Final Fight is a classic fighting game. Too bad it didn't bring bib overalls and no shirt back into the limelight.

User Rating: 7.7 | Final Fight SNES
Final Fight is a classic beat ‘em up. It appeared both on the arcade, and the Super Nintendo. One of my favorite things about this game is the fact that the hero wears green bib overalls, with no shirt, and one strap down.

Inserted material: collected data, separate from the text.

Surrogate-model predictions

estimated r2SCAN+rVV10 gives cubic LaPt₂(111) covered by orthorhombic chrome carbide (001) a work of separation of 3.12 J/m². estimated r2SCAN+rVV10 gives P42/mnm RuO2(110) on I4/mmm WSi2(001) a work of separation of 3.56 J/m². estimated r2SCAN+rVV10 predicts that anti-ThCr2Si2-type Gd₂BiO₂(001) covered by orthorhombic Pd₃Te₂(010) has a work of separation of 2.67 J/m². estimated r2SCAN+rVV10 gives P63/mmc Ta4AlC3(0001) on R-3m AgScO2(0001) (remark: this method failed a lab check: work of separation) a work of separation of 2.46 J/m². estimated r2SCAN+rVV10 predicts that P63/mmc Cr2AlC(0001) on P-31c Ti6O(10-10) has a work of separation of 4.55 J/m². estimated r2SCAN+rVV10 predicts that trigonal nickel ditelluride (0001) covered by hexagonal niobium nitride (101̄0) has a work of separation of 0.49 J/m². estimated r2SCAN+rVV10 predicts that Ca(001) on WO2(100) (tugarinovite structure) (remark: this method has passed no lab check, and failed one on pairs that react) has a work of separation of 2.15 J/m². estimated r2SCAN+rVV10 predicts that P4/mmm CuAu(101) on Cmcm NbB(001) has a work of separation of 3.46 J/m². estimated r2SCAN+rVV10 gives Fm-3m Al(100) on F-43m ScNiBi(110) (remark: this method failed a lab check: work of separation) a work of separation of 1.88 J/m². estimated r2SCAN+rVV10 gives monoclinic tantalum diantimonide (101̄) covered by tetragonal dimolybdenum boride (101) a work of separation of 2.7 J/m². estimated r2SCAN+rVV10 gives α-Pt₂Si(101) covered by hexagonal tungsten carbide (112̄0) a work of separation of 3.37 J/m². estimated r2SCAN+rVV10 gives cubic Laves phase YPt₂(100) covered by orthorhombic perovskite SRO(010) a work of separation of 4.71 J/m². estimated r2SCAN+rVV10 gives beryllium(0001)/Ti-terminated 312 MAX-type titanium aluminum carbide 312 (0001) (remark: this method has passed no lab check, and failed one on pairs that react) a work of separation of 4.28 J/m². estimated r2SCAN+rVV10 gives P-4m2 InGaP2(100) [zincblende (110)] on I4/mmm Dy2O2Te(103) a work of separation of 0.76 J/m². estimated r2SCAN+rVV10 gives cubic niobium carbide (100) covered by orthorhombic titanium monosilicide (210) a work of separation of 1.92 J/m². estimated r2SCAN+rVV10 gives P-3m1 Ni2In3(10-10) on Fd-3m LaRh2(110) a work of separation of 2.92 J/m². estimated r2SCAN+rVV10 gives cubic strontium titanate (110) covered by rutile ruthenium dioxide (100) (remark: this method failed a lab check: work of separation) a work of separation of 1.87 J/m². estimated r2SCAN+rVV10 gives orthorhombic cobalt digermanide (201) covered by hexagonal Nb₄AlC₃(0001) a work of separation of 4.17 J/m². estimated r2SCAN+rVV10 predicts that Im-3m Nb(110) on Pm-3m NbIr3(111) has a work of separation of 5.26 J/m². estimated r2SCAN+rVV10 gives palladium(001)/ζ-Fe2N-type divanadium carbide (110) (remark: this method has passed no lab check, and failed one on pairs that react) a work of separation of 4.56 J/m². estimated r2SCAN+rVV10 predicts that orthorhombic titanium digermanide (010) covered by trigonal discandium carbide (101̄0) has a work of separation of 2.63 J/m². estimated r2SCAN+rVV10 gives orthorhombic lead zirconate (100) covered by cubic ZrRh₃(100) (remark: this method failed a lab check: work of separation) a work of separation of 1.43 J/m². estimated r2SCAN+rVV10 predicts that rhombohedral Bi₂Te₂S(0001) covered by trigonal Ho₂O₂Se(0001) has a work of separation of 0.27 J/m². estimated r2SCAN+rVV10 predicts that bismuth(0001)/K-terminated cubic perovskite-type potassium magnesium fluoride (001) (remark: this method failed a lab check: a work of adhesion's change between two substrates) has a work of separation of 0.18 J/m².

These calculated values have been blurred a little, so none is exact.

The approximate HSE06+SOC functional places the ΔΦ<sub>Bn</sub> for a-Ti<sub>0.50</sub>Si<sub>0.50</sub>/Si (contact sample 17, dopant: As_Si, plane 5, site 1, NN: 4 Si) at -1.0 eV.
What does approximate HSE06+SOC give for the ΔΦ<sub>Bn</sub> of Sb for Ge in the film (site 3, with 1 Ti and 3 Ge as neighbours) at a contact of amorphous Ti0.50(Si,Ge)0.50 on Si0.5Ge0.5, sample 11? -0.16 eV.
When a-Mo<sub>0.33</sub>Si<sub>0.67</sub>/Si (contact sample 3, dopant: Sn_Si, plane 4, site 1, NN: 4 Si) is treated with approximate HSE06+SOC, the ΔΦ<sub>Bn</sub> is about -0.3 eV.
For S for Ge in the film (site 2, with 2 Ni and 3 Ge as neighbours) at a contact of amorphous Ni0.50Ge0.50 on Ge, sample 3, we find the approximate HSE06+SOC ΔΦ<sub>Bn</sub> to be -0.17 eV.
Method: approximate r2SCAN (VASP, relaxed, k points: 4); property: ΔΦ<sub>Bn</sub>; structure: substitutional As on Si site 1 (1 Co and 3 Si neighbors) in layer 1 of the a-Co<sub>0.50</sub>Si<sub>0.50</sub>/Si interface (sample 2); value: -0.2 eV.
If you need the ΔΦ<sub>Bn</sub> for Sb for Ge in plane 1 (site 3, with 1 Ti, 2 Ge and 1 Si as neighbours) at a contact of amorphous Ti0.33(Si,Ge)0.67 on Si0.5Ge0.5, sample 2, approximate HSE06+SOC gives about -0.29 eV.
Estimated ΔΦ<sub>Bn</sub> for substitutional Sb on Si site 4 (4 Ti and 3 Si neighbors) in layer 1 of the a-Ti<sub>0.50</sub>Si<sub>0.50</sub>/Si interface (sample 1) (approximate HSE06+SOC): -0.1 eV.
Here the ΔΦ<sub>Bn</sub> for substitutional Ga on Si site 4 (1 Ti and 4 Si neighbors) in layer 2 of the a-Ti<sub>0.50</sub>Si<sub>0.50</sub>/Si interface (sample 19) is given by approximate r2SCAN (VASP, relaxed) as 0.27 eV.
The short answer is that the approximate HSE06 (Ansatz, unrelaxed) ΔΦ<sub>Bn</sub> for a-Ti<sub>0.50</sub>Si<sub>0.50</sub>/Si (contact sample 14, dopant: Ga_Si, plane 3, site 4, NN: 4 Si) is about 0.40 eV.
Machine-learning estimates, not calculations

ML-estimated r2SCAN+rVV10 run on cubic Ag(111)/cubic NdB₆(111) finished: work of separation W_sep = 1.5 J m⁻²
ML-estimated r2SCAN+rVV10 run on hexagonal Co(101̄0)/hexagonal YCu₅(101̄0) finished: work of separation W_sep = 3.6 J m⁻²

Machine-learning estimates, not calculations

Ca on Ga's site next to interstitial N in beta-Ga2O3 in C2/m was studied in surrogate hybrid DFT (HSE06), where its complex binding energy (energy released on pairing) for Ca_Ga^- + N_i^+ ⇌ (Ca_Ga–N_i)^0 equals 0.75 eV.
Fe_i diffusion in Si (silicon) (q=+2) was studied in estimated DFT (r2SCAN), where its migration barrier equals 0.77 eV.
Within surrogate hybrid DFT (HSE06), a carbon–fluorine defect pair (C_N–F_i) in GaN (gallium nitride) (remark: shallow levels aren't counted) is found to have a charge-state transition level (-/2-) referenced to the VBM of 1.88 eV.
Within ML-hybrid DFT (HSE06), Al on As's site next to Zr on Al's site in zinc-blende AlAs in F-43m is found to have a complex binding energy (energy released on pairing) for Al_As^+ + Zr_Al^+ ⇌ (Al_As–Zr_Al)^2+ of 0.18 eV.
Within ML-estimated hybrid DFT (HSE06), a niobium–phosphorus defect pair (Nb_Zr–P_Zr) in m-zirconia is found to have a complex binding energy (energy released on pairing) for E_F at midgap of 0.24 eV.
A zinc–oxygen defect pair (Zn_C–O_i) in 4H-silicon carbide was studied in ML-estimated hybrid DFT (HSE06) (remark: shallow levels aren't counted), where its charge-state transition level (-/2-) referenced to the VBM equals 2.39 eV.
Within ML-hybrid DFT (HSE06), Zr on Y's site next to interstitial Na in cubic Y2O3 in Ia-3 is found to have a complex binding energy (energy released on pairing) for neutral defects of 0.73 eV.
Within estimated hybrid DFT (HSE06), a germanium–vacancy defect pair (Ge_Hf–V_Zr) in ordered Hf0.5Zr0.5O2 in No. 7 (an ordered alloy) (remark: shallow levels aren't counted) is found to have a charge-state transition level (4-/6-) referenced to the VBM of 4.91 eV.
Within surrogate hybrid DFT (HSE06), a boron–gallium defect pair (B_Al–Ga_Al) in corundum (alumina) (remark: shallow levels aren't counted) is found to have a charge-state transition level (2+/+) referenced to the VBM of 0.29 eV.
A calcium–nitrogen defect pair (Ca_In–N_O) in bixbyite indium oxide in No. 206 was studied in ML-hybrid DFT (HSE06), where its complex binding energy (energy released on pairing) for Ca_In^- + N_O^3+ ⇌ (Ca_In–N_O)^2+ equals 1.87 eV.
Within ML-hybrid DFT (HSE06), a strontium–nitrogen defect pair (Sr_Si–N_i) in α-quartz silica in No. 154 (remark: shallow levels aren't counted) is found to have a charge-state transition level (+/0) referenced to the VBM of 1.84 eV.
Within surrogate hybrid DFT (HSE06), Ta_i diffusion in ordered crystalline IGZO (q=+4) is found to have a migration barrier of 1.41 eV.
Ni migration by the interstitial mechanism in ZnO in P63mc (wurtzite, charge +1) was studied in surrogate DFT (r2SCAN), where its migration barrier equals 0.47 eV.
Within estimated DFT (r2SCAN), carbon-vacancy-assisted migration of carbon-site hafnium in diamond-cubic carbon (q=-2) is found to have a migration barrier of 8.54 eV.
Within ML-predicted hybrid DFT (HSE06), interstitial Co next to interstitial Na in HfO2 in Pca21 is found to have a complex binding energy (energy released on pairing) for Co_i^3- + Na_i^- ⇌ (Co_i–Na_i)^4- of 0.31 eV.
B_i diffusion in β-silicon nitride (q=+3) was studied in ML-estimated DFT (r2SCAN), where its migration barrier equals 0.71 eV.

Rough figures, taken from calculations and perturbed at random.

In this work, the Ea for diffusion for vacancy-mediated Sn diffusion on the Ir sublattice in fcc iridium (Fm-3m) at the approximate DFT (r2SCAN) level is 3.83 eV.
As for BaAg5(11-21) [P6/mmm] on a gallium nitride (11-20) [P63mc] substrate (remark: this method failed a lab check: a barrier's change between two metals on one substrate), the Schottky barrier to the conduction band with approximate r²SCAN+rVV10 with HSE06 band edges comes out at about 0.74 eV.
Entry for Be on B's site next to a vacancy of B in BN (F-43m) (remark: Be_B–v_B can rearrange into a lower defect): approximate hybrid DFT (HSE06) pair binding energy (Be_B (q = -1) + V_B (q = -1) → (Be_B-V_B) (q = -2), energy released on pairing) = -0.4 eV.
Estimated valence-band offset (Bi2Al4O9 minus BAsO4) for the Bi2Al4O9(100) [Pbam]/boron arsenate (100) [I-4] interface (approximate r²SCAN+rVV10 with HSE06 band edges): about 5.0 eV.
For reference, the approximate r²SCAN+rVV10 work of separation for cadmium(0001)/TiSi-terminated pentatitanium trisilicide (0001) is 1.5 J/m2.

One of my favorite things about this game is the fact that the hero wears green bib overalls, with no shirt, and one strap down. His name is Haggar, and he is the former pit-fighter turned mayor. To make a short story shorter, when a dastardly gang kidnaps his daughter, Haggar and his daughter’s boyfriend, Cody, set out for revenge. It’s a beat ‘em up, so it really only has the barest pretense of a story, true to beat ‘em up standards. The only one to break the mold was Square’s The Bouncer. The combat is also true to beat ‘em up standards, a combat model that was a natural blast to play. It’s a scroller, and you move your character across the screen, looking all dangerous and nasty, throwing punches or maybe executing a combo in order to take out droves of similar enemies with creative names like Axel, Rex, and Bread. Final Fight has such combat in droves, and it’s usually pretty fun to play. The bosses are about eight-feet tall, and can occasionally be a pain, but no matter, because they’re still usually colorful and creative enough to keep from being too monotonous or too annoying. The game takes you through several fun areas, including a subway level that is quite fun, even if it’s a little arbitrary. All in all, the gameplay in Final Fight is a good way to pass some time, that’s for sure.
The graphics are also pretty much standard early-mid nineties beat ‘em up material. The enemies are unnecessarily flamboyant, so punk that you can almost smell the anarchy, and the heroes look just as mean if not meaner. The bosses are super-sized (in both height and loudness) versions of the normal enemies, and a few are crazy, like Sumo-Wrestlers or some other crazy thing like that. There are expensive food items hidden in crates and barrels as well.

The sound is one of my favorite parts of the game. It rocks this crazy MIDI 80’s metal themed ditty and it just gets under your skin…in a good way. I can sit here and hum it today, and for a game like Final Fight, that’s quite an accomplishment. This ain’t Nobuo Uematsu or Koji Kondo. Ain’t even Harry Gregson-Williams. So, I guess that’s a good thing.

This game doesn’t get old. It’s so simple, yet so satisfying, like most other games of this ilk, and it’s really hard to put down even if it doesn’t deliver some profound experience, or even one as entertaining as, say, Super Smash Brothers. I still play this game on my SNES today. I play a level or two for a quick jolt of Final Fight, then move on to some other game, like The Legend of Zelda: A Link to the Past, Final Fantasy VI, or Donkey Kong Country.

Final Fight is remembered. That’s good, I suppose it should be. It certainly is fun. That’s all anyone really asks for, isn’t it?